### TASK DIRECTIONS
Please output each entry exactly as it appears.

### THE DATA
First-principles data

- BaRa₂Ga₃Si₃H₃ [No. 146]: DFT (PBEsol) mean electron effective mass 0.24 electron masses
- Hg₃SiS₂F₆ [No. 164]: HSE06+D3 calculated band gap 4.5 eV
- C₂H₆Zn [No. 14], at 2 GPa: r2SCAN+D3(BJ) (remark: without LO-TO splitting) highest zone-center phonon frequency 3135 cm⁻¹
- Y₃ScPt₄Ag₄ intermetallic [No. 8], +3.6% uniaxial strain along [100]: rMS-RPBEl density of states within about 0.4 eV of the Fermi level 0.459 states/eV per atom
- titanium vanadium molybdenum nitride TiVMo₂N₄ [No. 156], on the lattice of ZrVMo2N4: rSCAN calculated band gap 0.0 eV
- MgAgInSe2S [P1], P1 order with 56% unlike pairs: DFT (r2SCAN) energy relative to the Cm order -13.95 meV/atom
- Y₅CoLi₄ intermetallic [No. 123]: hybrid DFT (HSE06) (remark: doubtful: it includes the strain energy of another functional's geometry) formation energy 0.0 eV per atom
- Ge₅Si₈C [No. 160], -1% biaxial strain in the (0001) plane: GFN1-xTB (tight binding) density of states within about 0.4 eV of the Fermi level 0.092 states/eV per atom, energy relative to the unstrained cell 2.630 meV/atom, mean in-plane stress, positive in tension -1.966 GPa
- Si₃CS₈ [No. 5]: hybrid DFT (HSE06) calculated smallest direct gap 3.499 eV, hole mass (harmonic mean over directions) 1.297 m_e
- rhombohedral BiAlO₃, +1% biaxial strain in the (11-20) plane: hybrid DFT (HSE06) calculated band gap 4.2 eV
- C20H12I2N4O4 [Cc]: MVS hole mass (harmonic mean over directions) 1.384 m_e
- NaRhS2 [P-3m1]: DFT (LDA) volume 17 Å³ per atom
- Mo₃Pt₅ intermetallic [No. 25], +2.4% uniaxial strain along [100]: DFT (r2SCAN) lattice constant a 4.043 Å, lattice constant b 5.457 Å, lattice constant c 5.591 Å, density 17.01 g/cm³, mean distance to the nearest neighbour 2.653 Å, shortest distance from Pt to its first shell of neighbours 2.677 Å
- Sb3AuO6 [P2/m]: MACE-MPA-0 (machine-learned potential) formation energy -1.1 eV per atom
- HfTi₂GeO₈ [No. 65]: DFT (PBEsol) elastic Debye temperature 645.0 K
- MgCdHg2Te4 [P4mm]: DFT (r2SCAN) volume 28 Å³ per atom
- L11 PtCu, -1.6% biaxial strain in the (10-10) plane: OFR2 density of states within about 0.2 eV of the Fermi level 0.443 states/eV per atom, mean Fermi velocity 7.100 10⁵ m/s, energy relative to the unstrained cell 7.632 meV/atom, mean in-plane stress, positive in tension -6.234 GPa
- TiPt6Ge6 [P6/mmm]: PET-OMat-S (machine-learned potential) lowest optical phonon at the zone centre (negative if imaginary) -79.44 cm⁻¹
- Al5Ga3N4As4 [R3m]: DFT (r2SCAN) formation energy -0.5 eV per atom
- Cr₃Fe₂Co₂ intermetallic [No. 8]: DFT (r2SCAN) (remark: doubtful: it includes the strain energy of another functional's geometry) formation energy 0.2 eV per atom
- InB3N2P2 [Pmm2]: r2SCAN+rVV10 formation energy 0.0 eV per atom
- BaLaNiSbO₆ [No. 8], on the lattice of BaLaNiBiO6: hybrid DFT (HSE06) largest spin moment on one atom 1.746 μB
- Sc₂FeGa₄Sn₂ intermetallic [No. 139], -0.75% biaxial strain in the (001) plane: hybrid DFT (HSE06) calculated band gap 0.0 eV
- ZrSe3 [Cmcm]: HSE06+D3(BJ) calculated band gap 1.0 eV [lab value: ZrSe3 (P21/m): band gap 1.1 eV (single crystal, 295 K, optical absorption)]
- nickel tungsten oxide [No. 13], spins up-down-up-down: hybrid DFT (HSE06) net magnetic moment 0.0 μB per atom
- TaSSe [No. 160], on the lattice of ReSSe: optB88-vdW density of states within about 0.2 eV of the Fermi level 0.842 states/eV per atom, mean Fermi velocity 2.472 10⁵ m/s
- FeB2 [P6/mmm]: MACE-MPA-0 (machine-learned potential) volume 7 Å³ per atom [lab value: volume 8.12 Å³/atom (diffraction)]
- barium lead oxide BaPb₃O₄ [No. 65]: mBEEF (remark: doubtful) hole mass (harmonic mean over directions) 0.181 m_e
- TiNb₄Mo intermetallic [No. 216], on the lattice of TiV4Mo: AM05 density of states within about 0.2 eV of the Fermi level 0.707 states/eV per atom
- scandium silver selenide ScAgSe₂ [No. 156]: hybrid DFT (HSE06) bulk modulus 61 GPa
- MnFe2Co4Pt2 [P3m1], +2% biaxial strain in the (0001) plane: DFT (r2SCAN) net magnetic moment 1.9 μB per atom
- ordered Cs₀.₅Rb₀.₅CuH₂ [No. 216]: hybrid DFT (HSE06) calculated band gap 3.6 eV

### REPLY TO THE EXERCISE
First-principles data

- BaRa₂Ga₃Si₃H₃ [No. 146]: DFT (PBEsol) mean electron effective mass 0.24 electron masses
- Hg₃SiS₂F₆ [No. 164]: HSE06+D3 calculated band gap 4.5 eV
- C₂H₆Zn [No. 14], at 2 GPa: r2SCAN+D3(BJ) (remark: without LO-TO splitting) highest zone-center phonon frequency 3135 cm⁻¹
- Y₃ScPt₄Ag₄ intermetallic [No. 8], +3.6% uniaxial strain along [100]: rMS-RPBEl density of states within about 0.4 eV of the Fermi level 0.459 states/eV per atom
- titanium vanadium molybdenum nitride TiVMo₂N₄ [No. 156], on the lattice of ZrVMo2N4: rSCAN calculated band gap 0.0 eV
- MgAgInSe2S [P1], P1 order with 56% unlike pairs: DFT (r2SCAN) energy relative to the Cm order -13.95 meV/atom
- Y₅CoLi₄ intermetallic [No. 123]: hybrid DFT (HSE06) (remark: doubtful: it includes the strain energy of another functional's geometry) formation energy 0.0 eV per atom
- Ge₅Si₈C [No. 160], -1% biaxial strain in the (0001) plane: GFN1-xTB (tight binding) density of states within about 0.4 eV of the Fermi level 0.092 states/eV per atom, energy relative to the unstrained cell 2.630 meV/atom, mean in-plane stress, positive in tension -1.966 GPa
- Si₃CS₈ [No. 5]: hybrid DFT (HSE06) calculated smallest direct gap 3.499 eV, hole mass (harmonic mean over directions) 1.297 m_e
- rhombohedral BiAlO₃, +1% biaxial strain in the (11-20) plane: hybrid DFT (HSE06) calculated band gap 4.2 eV
- C20H12I2N4O4 [Cc]: MVS hole mass (harmonic mean over directions) 1.384 m_e
- NaRhS2 [P-3m1]: DFT (LDA) volume 17 Å³ per atom
- Mo₃Pt₅ intermetallic [No. 25], +2.4% uniaxial strain along [100]: DFT (r2SCAN) lattice constant a 4.043 Å, lattice constant b 5.457 Å, lattice constant c 5.591 Å, density 17.01 g/cm³, mean distance to the nearest neighbour 2.653 Å, shortest distance from Pt to its first shell of neighbours 2.677 Å
- Sb3AuO6 [P2/m]: MACE-MPA-0 (machine-learned potential) formation energy -1.1 eV per atom
- HfTi₂GeO₈ [No. 65]: DFT (PBEsol) elastic Debye temperature 645.0 K
- MgCdHg2Te4 [P4mm]: DFT (r2SCAN) volume 28 Å³ per atom
- L11 PtCu, -1.6% biaxial strain in the (10-10) plane: OFR2 density of states within about 0.2 eV of the Fermi level 0.443 states/eV per atom, mean Fermi velocity 7.100 10⁵ m/s, energy relative to the unstrained cell 7.632 meV/atom, mean in-plane stress, positive in tension -6.234 GPa
- TiPt6Ge6 [P6/mmm]: PET-OMat-S (machine-learned potential) lowest optical phonon at the zone centre (negative if imaginary) -79.44 cm⁻¹
- Al5Ga3N4As4 [R3m]: DFT (r2SCAN) formation energy -0.5 eV per atom
- Cr₃Fe₂Co₂ intermetallic [No. 8]: DFT (r2SCAN) (remark: doubtful: it includes the strain energy of another functional's geometry) formation energy 0.2 eV per atom
- InB3N2P2 [Pmm2]: r2SCAN+rVV10 formation energy 0.0 eV per atom
- BaLaNiSbO₆ [No. 8], on the lattice of BaLaNiBiO6: hybrid DFT (HSE06) largest spin moment on one atom 1.746 μB
- Sc₂FeGa₄Sn₂ intermetallic [No. 139], -0.75% biaxial strain in the (001) plane: hybrid DFT (HSE06) calculated band gap 0.0 eV
- ZrSe3 [Cmcm]: HSE06+D3(BJ) calculated band gap 1.0 eV [lab value: ZrSe3 (P21/m): band gap 1.1 eV (single crystal, 295 K, optical absorption)]
- nickel tungsten oxide [No. 13], spins up-down-up-down: hybrid DFT (HSE06) net magnetic moment 0.0 μB per atom
- TaSSe [No. 160], on the lattice of ReSSe: optB88-vdW density of states within about 0.2 eV of the Fermi level 0.842 states/eV per atom, mean Fermi velocity 2.472 10⁵ m/s
- FeB2 [P6/mmm]: MACE-MPA-0 (machine-learned potential) volume 7 Å³ per atom [lab value: volume 8.12 Å³/atom (diffraction)]
- barium lead oxide BaPb₃O₄ [No. 65]: mBEEF (remark: doubtful) hole mass (harmonic mean over directions) 0.181 m_e
- TiNb₄Mo intermetallic [No. 216], on the lattice of TiV4Mo: AM05 density of states within about 0.2 eV of the Fermi level 0.707 states/eV per atom
- scandium silver selenide ScAgSe₂ [No. 156]: hybrid DFT (HSE06) bulk modulus 61 GPa
- MnFe2Co4Pt2 [P3m1], +2% biaxial strain in the (0001) plane: DFT (r2SCAN) net magnetic moment 1.9 μB per atom
- ordered Cs₀.₅Rb₀.₅CuH₂ [No. 216]: hybrid DFT (HSE06) calculated band gap 3.6 eV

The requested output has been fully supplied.